Enes Ergin edited this page May 29, 2026 · 1 revision

R Compatibility

HarmonizePy is validated against three R reference implementations:

  • sva::ComBat (Bioconductor sva v3.60.0)
  • limma::removeBatchEffect (Bioconductor limma)
  • HarmonizR v1.10.0 (Bioconductor)

This page describes what is validated, the numerical tolerances achieved, and the known differences between HarmonizePy and the R implementations.


Validation scope

The parity validation covers:

  • All four ComBat modes and limma on dense synthetic data
  • Per-cell NaN handling on real murine medulloblastoma data (4753 features, 25 samples, 4 batches, 49% missing)
  • DIA proteomics data (8470 features, 36 samples, 2 batches)
  • Full pipeline: blocking, sort+block, unique_removal toggle, and the combined stress case (sort + block + unique_removal + per-cell NaN)
  • Synthetic datasets at small, medium, and SCP-scale

Concordance table

Method Dense tolerance Murine real data (max_rel) NaN positions match
ComBat mode 1 (parametric, loc+scale) 2e-5 0.0003 Yes
ComBat mode 2 (parametric, loc only) 1e-9 0.0000 Note 1
ComBat mode 3 (non-parametric, loc+scale) 5e-4 0.0000 Yes
ComBat mode 4 (non-parametric, loc only) 1e-9 0.0000 Note 1
limma removeBatchEffect 1e-9 0.0000 Yes

Note 1: Modes 2 and 4 with R: R drops 229 additional features due to an interaction between mean_only=TRUE and single-feature groups. HarmonizePy retains those features as all-NaN rows. On the shared subset of features, values match perfectly (0.0000).


Known behavioral differences

The following differences are intentional. None affect the corrected values for features that both implementations process.

Single-feature groups

A feature with a batch-presence pattern that appears only once (singleton group) has no other features to share the ComBat EB prior with. R drops the feature entirely. HarmonizePy keeps it with its original (uncorrected) values.

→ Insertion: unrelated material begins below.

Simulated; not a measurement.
{"formula": "NaCa2Al2(PO4)2(OH)F4·2H2O", "space_group": "P2_1/m", "property": "lattice thermal conductivity", "of": {"temperature_K": 600}, "method": {"name": "the phonons' Boltzmann equation with three-phonon, four-phonon and isotope scattering, and wave-like tunnelling between branches, on forces from r²SCAN", "program": "The DFT code, phono3py 4.13 and FourPhonon 1.3, with our own scripts for the force constants", "known_error": "In our test of r²SCAN near 300 K on 7 crystals with such strongly damped phonons, it was typically a factor of 1.4 from the measured value, and mostly too low. None of those was a metal or a magnet, or held hydrogen."}, "notes": ["The conductivity is a mean over directions, for the perfect lattice as it is at 0 K, whether or not that survives to this temperature.", "The force constants were fitted to the forces in 70 randomly displaced supercells, with Born charges found by perturbation theory with r²SCAN.", "The strongest bonds set the cubic forces' share, which says little of a loosely held atom.", "The carriers' medians are weighted by the heat that each mode carries, and that of the free path needn't be the product of the other two. These medians follow whichever modes still carry the heat, so more scattering can raise them.", "Branches are counted from the lowest at each wavevector.", "The phonons' mesh has 63 wavevectors, and a listed mode's share of the heat is that of all its equivalent wavevectors together. The modes nearest Γ also stand for the longer waves that the mesh misses, so their shares, and those of the lowest frequencies, depend on the mesh.", "Tunnelling between branches is in the conductivity, and is left out of the shares of the heat and of the medians.", "Hydrogen's zero-point motion is large, and its effect on the force constants is left out. In our test, r²SCAN gave LiH 1.5 times its measured conductivity, and NaH 3 times a pressed pellet's.", "An element's sites are numbered in the order in which the structure lists them.", "Wavevectors q are in the reciprocal axes of the conventional cell.", "The remaining notes are on the crystal's structure and ground state.", "The gap in r²SCAN is typically 20 to 30% too narrow, by our tests."], "caution": "Some of these results are doubtful; see the notes after them.", "structure": {"cell": {"a": 5.434, "b": 10.684, "c": 9.465, "beta": 105.44}, "sites": [["Na", "2e", 0.2077, 0.25, 0.1886], ["Ca", "4f", 0.2415, 0.5828, 0.645], ["Al", "4f", 0.2257, 0.5938, 0.2418], ["H", "2e", 0.9642, 0.25, 0.6416], ["H", "4f", 0.1729, 0.5184, 0.9387], ["H", "4f", 0.2268, 0.1214, 0.895], ["P", "2e", 0.3697, 0.25, 0.5448], ["P", "2e", 0.6417, 0.25, 0.0097], ["O", "2e", 0.0816, 0.25, 0.4724], ["O", "2e", 0.3517, 0.25, 0.9741], ["O", "2e", 0.5219, 0.25, 0.4291], ["O", "2e", 0.7646, 0.25, 0.1763], ["O", "2e", 0.8977, 0.25, 0.728], ["O", "4f", 0.1326, 0.0421, 0.8558], ["O", "4f", 0.2612, 0.6337, 0.0565], ["O", "4f", 0.4414, 0.1317, 0.6443], ["F", "4f", 0.1401, 0.5317, 0.4035], ["F", "4f", 0.3396, 0.0587, 0.214]], "relaxed_in": "r²SCAN", "starting_structure": "a measured one from the Crystallography Open Database"}, "values": {"conductivity_W_per_m_K": 1.8, "conductivity_by_axis_W_per_m_K": {"a": 1.9, "b": 1.8, "c": 1.5}, "isotopically_pure_conductivity_W_per_m_K": 1.8, "conductivity_in_100_nm_grains_W_per_m_K": 1.7, "conductivity_by_axis_within_one_100_nm_grain_W_per_m_K": {"a": 1.7, "b": 1.8, "c": 1.5}, "frequency_below_which_heat_is_carried_in_100_nm_grains_cm-1": {"50%": 70, "90%": 249}, "percent_of_heat_by_the_lowest_three_branches_in_100_nm_grains": 64, "lattice_thermal_diffusivity_mm2_per_s": 0.52, "isochoric_heat_capacity_MJ_per_m3_K": 3.4, "heat_carriers": {"median_free_path_nm": 6.6, "median_speed_km_per_s": 3.3, "median_lifetime_ps": 2.1, "percent_of_heat_capacity_that_carries_half_the_heat": 0.56}, "frequency_below_which_heat_is_carried_cm-1": {"50%": 66, "90%": 227}, "percent_of_heat_by_frequency_cm-1": {"0 to 50": 22, "50 to 100": 52, "100 to 150": 10, "150 to 200": 4, "200 to 250": 3, "250 to 300": 2, "300 to 350": 1, "350 to 400": 1, "over 400": 5}, "percent_of_heat_by_branch": {"1": 28, "2": 30, "3": 9, "4": 5, "5": 3, "6": 1, "7 to 162": 24}, "modes_that_carry_the_most_heat": [{"branch": 2, "at": "q = (1/7, 0, 0)", "equivalent_wavevectors": 2, "frequency_cm-1": 35, "speed_km_per_s": 3.7, "lifetime_ps": 12, "percent_of_heat": 6.2}, {"branch": 3, "at": "q = (1/7, 0, 0)", "equivalent_wavevectors": 2, "frequency_cm-1": 58, "speed_km_per_s": 6.1, "lifetime_ps": 4.3, "percent_of_heat": 6.1}, {"branch": 1, "at": "q = (1/7, 1/3, 0)", "equivalent_wavevectors": 4, "frequency_cm-1": 53, "speed_km_per_s": 3.5, "lifetime_ps": 4.0, "percent_of_heat": 4.0}, {"branch": 2, "at": "q = (0, 1/3, 0)", "equivalent_wavevectors": 2, "frequency_cm-1": 43, "speed_km_per_s": 4.1, "lifetime_ps": 4.6, "percent_of_heat": 3.9}, {"branch": 2, "at": "q = (1/7, 1/3, 0)", "equivalent_wavevectors": 4, "frequency_cm-1": 53, "speed_km_per_s": 3.6, "lifetime_ps": 3.6, "percent_of_heat": 3.7}, {"branch": 1, "at": "q = (0, 0, 1/3)", "equivalent_wavevectors": 2, "frequency_cm-1": 45, "speed_km_per_s": 3.2, "lifetime_ps": 5.6, "percent_of_heat": 3.2}, {"branch": 2, "at": "q = (0, 0, 1/3)", "equivalent_wavevectors": 2, "frequency_cm-1": 50, "speed_km_per_s": 3.9, "lifetime_ps": 3.7, "percent_of_heat": 3.2}, {"branch": 1, "at": "q = (1/7, 0, −1/3)", "equivalent_wavevectors": 2, "frequency_cm-1": 50, "speed_km_per_s": 3.6, "lifetime_ps": 3.9, "percent_of_heat": 2.7}], "heat_capacity_weighted_anharmonic_linewidth_percent_of_frequency": 5.4, "that_linewidth_without_four_phonon_scattering_percent": 3.4, "cubic_forces_at_classical_thermal_displacements_percent_of_harmonic": 21, "four_phonon_percent_of_heat_carrying_phonons_scattering": 13, "tunnelling_percent_of_conductivity": 46}, "ground_state": {"method": "r²SCAN", "program": "dft", "energy_above_hull_meV_per_atom": 0, "magnetic_order": "none"}, "notes_on_the_results": {"notes": ["The conductivity would be 9% higher without four-phonon scattering, and unchanged in the relaxation-time approximation.", "Our own correction for the longest sound waves, which phono3py's mesh samples poorly, gives 12% of the conductivity.", "The grains' walls are taken to scatter every phonon. The conductivity in grains includes 0.82 W/(m K) of tunnelling, which was calculated again with the walls' scattering added to the modes' widths. The values by axis within one grain include tunnelling.", "Tunnelling isn't calculated again for the mean values without four-phonon scattering and with one isotope of each element, but is held at 0.82 W/(m K).", "By the fitted force constants, the lowest optical mode at Γ is 90 cm⁻¹, with 51% of its kinetic energy on O (20% on O7 and 11% on O2), 19% on Na and 11% on P (11% on P2); and the lowest mode of the waves that double the cell, at q = (0, 1/2, 0), is 57 cm⁻¹, moving the atoms mostly along a, with 37% of its kinetic energy on O, 17% on F, 16% on Ca, 13% on P and 12% on Al. A mode can be low because its atoms are heavy, so these shares needn't show which atom is held most loosely.", "At 600 K its phonons are strongly damped. Heat then also shifts their frequencies, which is left out, and can change the value by a third or more.", "A separate calculation of its harmonic spectrum, by frozen waves, found no imaginary mode at its own wavevectors."]}, "run_times": {"this_property": ["Drawing of randomly displaced supercells: 9 s on 4 vCPUs (AMD EPYC).", "r²SCAN single point, 74 runs: from 8 s (162 atoms, 1 k-point) to 87 s (216 atoms, 3 k-points) on 16 vCPUs, summing to 36 min.", "r²SCAN DFPT permittivity and Born charges with their ground state (54 atoms, 24 k-points, further k-points of its own for the field's response): 33 s on 16 vCPUs (AMD EPYC).", "phono3py and FourPhonon, phonon Boltzmann transport with three-phonon scattering and randomly sampled four-phonon processes, after a fit of force constants to given forces (54 atoms, 63 three-phonon q-points): 35 min on 16 vCPUs (AMD EPYC).", "Together these used 19 vCPU-hours."]}}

When this occurs: only when exactly 1 feature has a given batch-presence pattern and that pattern involves 2 or more batches. On the murine dataset (4753 features), this never occurs. On a medium synthetic dataset (5000 features), it affects roughly 32 of 4968 features.

Practical effect: the affected features retain their original batch effects. They appear in the output and can be filtered downstream if needed. The correction of all other features is unaffected.

All-NaN rows for unqualified features

Features with no qualifying batch (below the needed_values threshold in every batch) appear as all-NaN rows in the HarmonizePy output. R omits these features from the output entirely, producing a matrix with fewer rows.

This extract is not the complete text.